Yes, the operator [] is Equivalent to calling toObject().value(key), and I'm using this operator [] all the time in my project with QJsonObject.
My doubt is: Why in this Step_Density class the operator [] is returning a QJsonValueRef and not a QJsonValue as always was.

UPDATE 1:
Just to help to understand the error I remove the start node and I got no errors. Like:

double start = config["temperature"].toDouble();

So, I think that the problem is related with the second JSON node...
What it ca be?

mranger90

This works for me (Qt 5.13.0, ubuntu 19.04)

    QJsonObject configObject = jsonDoc.object();
    if (configObject.isEmpty())
    {
        qDebug() << "Json file is empty or root type is not an object (i.e. {})." << configObject;
    }

    qDebug() << "Header info is " << static_cast<QJsonValue>(configObject["Header"])["Temperature"].toDouble();

where the json file is:

{
    "Header": {
        "Tag": "Release 1.0",
        "Temperature": 42.24
    }
}

fem_dev

@mranger90, I understand your notation, but I got no point about why this is happening now?

Please, look my screen.
I uncommment the "wrong line" after the Debug starts only to be more visible in this image.
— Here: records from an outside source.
DFT results

Calculations on Ca2AgIn [P4/mmm] with OFR2 yield a formation energy of -0.38 eV/atom.
Calculations on Al2BaSi2 [P-3m1, No. 164] with SCAN+rVV10 yield a density of states within about 0.2 eV of the Fermi level of 0.117 states/eV per atom.
Calculations on 4H-silver (+2% biaxial strain in the (0001) plane) with HSE06 (remark: doubtful) yield an energy relative to the unstrained cell of 6.872 meV/atom.
Calculations on AlMo3W3Ta [R3, No. 146] (on the lattice of TaNb3Mo3Al) with PBEsol yield a resistivity from phonons at 300 K (in the basal plane) of 57.23 μΩ cm, a resistivity from phonons at 300 K (along c) of 57.23 μΩ cm, an electron-phonon coupling constant λ of 0.925 and an electrons' mean free path at 300 K of 2.129 nm.
With r2SCAN, we obtain for cesium hexafluoroiodate(V) (CsIF6) [R-3, No. 148] a mean electron effective mass of 2.43 m_e.
With r2SCAN+rVV10, we obtain for Cs2NiPdCoS4 [C2/m] a formation energy of -0.93 eV/atom.
Calculations on wurtzite boron phosphide (+1.6% uniaxial strain along [11-20], other dimensions held) with vdW-DF3-opt2 yield an energy relative to the unstrained cell of 3.637 meV/atom and a uniaxial stress, positive in tension of 6.184 GPa.
Calculations on PbFCl-type SrFI with r2SCAN yield a lowest optical phonon at the zone centre (negative if imaginary) of 57.09 cm⁻¹, a mean lattice thermal conductivity at 300 K of 2.557 W/(m K), a lattice thermal conductivity across the c axis at 300 K of 3.551 W/(m K), a lattice thermal conductivity along the c axis at 300 K of 0.570 W/(m K) and a mean lattice thermal conductivity at 300 K with a single isotope of each element of 2.558 W/(m K).
With r2SCAN+D4, we obtain for Si2CN4 [Aea2, No. 41] (+1% biaxial strain in the (001) plane) a computed smallest direct gap of 4.943 eV.
With rVV10, we obtain for Sn2HfSSe5 [P3m1, No. 156] a mean electron effective mass of 0.40 m_e.
Calculations on GaZn2Ag4Mg [P4/mmm, No. 123] (on the lattice of MgPd4Zn2Ga) with r2SCAN+SOC yield a density of states within about 0.2 eV of the Fermi level of 0.220 states/eV per atom.
With PBEsol, we obtain for Zn5S3Te2 [Imm2, No. 44] (remark: without LO-TO splitting) a highest zone-center phonon frequency of 331 cm-1.
Calculations on W2NbHfC4 [Pmm2, No. 25] with r2SCAN+SOC yield a volume of 11.0 Å³/atom.
Calculations on zinc-blende SiGe [F-43m] (+2.4% biaxial strain in the (110) plane, other dimensions held) with GFN1-xTB (tight binding) (remark: without LO-TO splitting) yield a highest zone-center phonon frequency of 309 cm-1. When Si0.5Ge0.5 (diamond-type random alloy, Fd-3m) is measured, the highest zone-centre phonon is 490 cm⁻¹ (film, 300 K, Raman scattering).
Calculations on W2SrO6 [C2/m, No. 12] (-1% biaxial strain in the (001) plane) with HISS+SOC (remark: without LO-TO splitting) yield a highest zone-center phonon frequency of 827 cm-1.
With SevenNet-l3i5 (machine-learned potential), we obtain for In7NP6 [R3m, No. 160] an elastic constant C44 of 30.39 GPa, a Poisson's ratio (Hill average) of 0.276, a Vickers hardness (empirical estimate) of 5.005 GPa, a longitudinal speed of sound in a polycrystal of 4.713 km/s, a transverse speed of sound in a polycrystal of 2.623 km/s and an elastic Debye temperature of 298.6 K.
Calculations on B3 magnesium telluride (-2% biaxial strain in the (111) plane) with r2SCAN yield a volume of 32.9 Å³/atom. As measured, unstrained MgTe (P63mc) has a volume of 33.00 Å³/atom (diffraction).
Calculations on Zr2TiPdSi4 [Pm] with r2SCAN yield a volume of 16.2 Å³/atom.
With PET-OMAD-S (machine-learned potential), we obtain for dinickel boride (Ni2B) [I4/mcm, No. 140] (-1.2% uniaxial strain along [001]) (remark: without LO-TO splitting) a highest zone-center phonon frequency of 495 cm-1.
Calculations on indium oxide (In2O3) [R-3, No. 148] (+1.5% shear strain between [11-20] and [1-100]) with MACE-MPA-0+D3(BJ) (machine-learned potential) yield an energy relative to the unstrained cell of 0.694 meV/atom and a shear stress of 1.077 GPa.
Calculations on MgTeO4 [I-4, No. 82] (on the lattice of MgSeO4) with PBEsol yield a lowest optical phonon at the zone centre (negative if imaginary) of 115.7 cm⁻¹.
With r2SCAN+rVV10, we obtain for Sn2Ge3S2Se3 [R3m, No. 160] (-1.5% uniaxial strain along [0001]) a volume of 23.4 Å³/atom.
Calculations on TaGe2 [P6222] (at 10 GPa) with r2SCAN yield a volume of 15.2 Å³/atom. In experiments on TaGe2 (P6222) at ambient pressure, the volume is 15.79 Å³/atom (diffraction).
Calculations on Al3Cu2Ir [Cmmm, No. 65] with vdW-DF3-opt2 yield a formation energy of -0.46 eV/atom.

Could you help me to use the first notation?

PS.: the type of the private member class called _T.start is double

mranger90

The first notation does not work because, for reasons that are beyond my level of C++ expertise, the return of QJsonObject::operator[] is being interpreted as a QJsonValueRef, NOT a QJsonValue. Hence the cast I made.
The only other suggestion is to do it in 2 steps:

QJsonValue tempVal = _config["Temperature"];
_T.start = tempVal["start"].toDouble();
_T.end = tempVal["end"].toDouble();

fem_dev

@mranger90 said in QJsonObject: Notation error:

he only other suggestion is to do it in 2 steps:

Yes, I think that you are right...and your code works good. Thank you.

Well..I can use it...no problems! I just want to understand why this is hapenning...
I will let this post opened, ok?

Leonardo

I know this is an old topic, but I got here from Google, so this might be helpful for others in the future. If we take a look at the qjsonobject.h file, we see:

    QJsonValue operator[] (const QString &key) const;
    QJsonValue operator[] (QLatin1String key) const { return value(key); }
    QJsonValueRef operator[] (const QString &key);
    QJsonValueRef operator[] (QLatin1String key);

What determines the return type is the const keyword. This means that to use the syntax discussed in this thread, we need a const variable.